The living room TV was turned way up, and some holiday cartoon was playing. The house smelled like apples. I heard my sisters and my brother squabbling. Coach Mike had heard the door and stepped into the foyer. For what seemed like forever, he stared. Then his wife came around the corner. And she stared. “You always did wear a uniform well,” Coach Mike finally said, breaking the silence and they both rushed to hug me. My brother and sisters came running “MILLIE, you’re home, you’re home!”
Uniforms. You can take 13 girls who may not know each other, may have never met, or may not like each other and put them in the same uniform and suddenly they are a team. Suddenly, somehow…they are after the same thing. And suddenly, because of that uniform – they little by little start to see one another differently. They learn to trust. They learn to pick one another up. They learn to be there. Maybe they still don’t like each other, maybe they still have some personal issues, but it’s game time, and the only way to win when you are wearing the same uniform is to work together.
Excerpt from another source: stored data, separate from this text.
Er$_2$TiNiCu$_2$Al$_3$ (space group Amm2) by ML-DFT-r2SCAN => Poisson's ratio σ 0.298
MoSnO4 (space group C2/m), at 300 K by ML-r²SCAN+U => percentage share of four-phonon interactions in the scattering of heat-conducting phonons 3.13
C8H6N6CoZn (space group C2/c) by ML-r²SCAN+rVV10 => energy separation between the two highest valence bands 0.001 eV
SrZn (space group Pnma) by ML-DFT-r2SCAN => width of the largest phonon bandgap 5 cm^-1
CoMg (space group Pm$\bar{3}$m) by ML-DFT-r2SCAN => max. atomic-sphere spin moment m$_s$ 1.53 μB
SbOF$_3$ (space group Cmcm) by ML-r²SCAN+rVV10 and r²SCAN => Fröhlich α (holes) 7.1
C$_{10}$H$_{18}$O$_3$ (space group P$\bar{1}$) by ML-DFT-r2SCAN => F$_{vib}$(1000 K) 44 meV/atom
NpGeSi (space group Imma) by ML-DFT-r2SCAN => imaginary part of the dielectric constant due to interband transitions at 0.5 eV 71
Ag3CoNiCuAl3 (space group P-6) by ML-DFT-r2SCAN => Fermi velocity v$_F$ (rms) 5.45 ×10⁵ m/s
Sc$_8$In$_3$ (space group P$\bar{1}$), (100) slab by ML-DFT-r2SCAN => scalar surface stress ½ Tr f (positive if tensile) 0.94 N/m
SrFeCu2 (space group R-3m) by ML-DFT-r2SCAN => DOS at E$_F$ 0.500 per eV per atom
Ac$_3$Ca$_2$MnO$_9$ (space group P2/m) by ML-r²SCAN+U => density 7.27 g/cc
Co$_2$PtSn$_3$ (space group P$\bar{3}$m1) by ML-DFT-r2SCAN => percentage of solar radiation absorbed by an opaque slab 43.2 %
KMgI$_3$ (space group P6$_3$/mmc) by ML-r²SCAN+rVV10 => predicted slope of the minimum direct gap vs. ln(V/V$_0$) 0.99 eV
CdV$_2$O$_4$ (space group Cm) by ML-r²SCAN+U => predicted band-gap deformation potential dE_g/d ln V 1.16 eV
Cd2TeSe (space group P-4m2), Tl on Cd's site by ML-r²SCAN+rVV10, against HSE06's band edges => deepest defect energy level (above the VBM or below the CBM, whichever is closer) 0.346 eV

The gifts that come with wearing that uniform develop over time, require hard work. That uniform becomes respected and suddenly bound together are 13 girls with the same vision. People who wear that uniform become family. They share their pineapple with you. They give you a place to stay, a hand up when you are down. They open up their homes, and most importantly their hearts. All because of a uniform.
If it were not for the comfort of uniforms I wore throughout my childhood, I would not have chosen to wear them as I entered adult-hood. And yet, I cannot imagine a future doing anything else.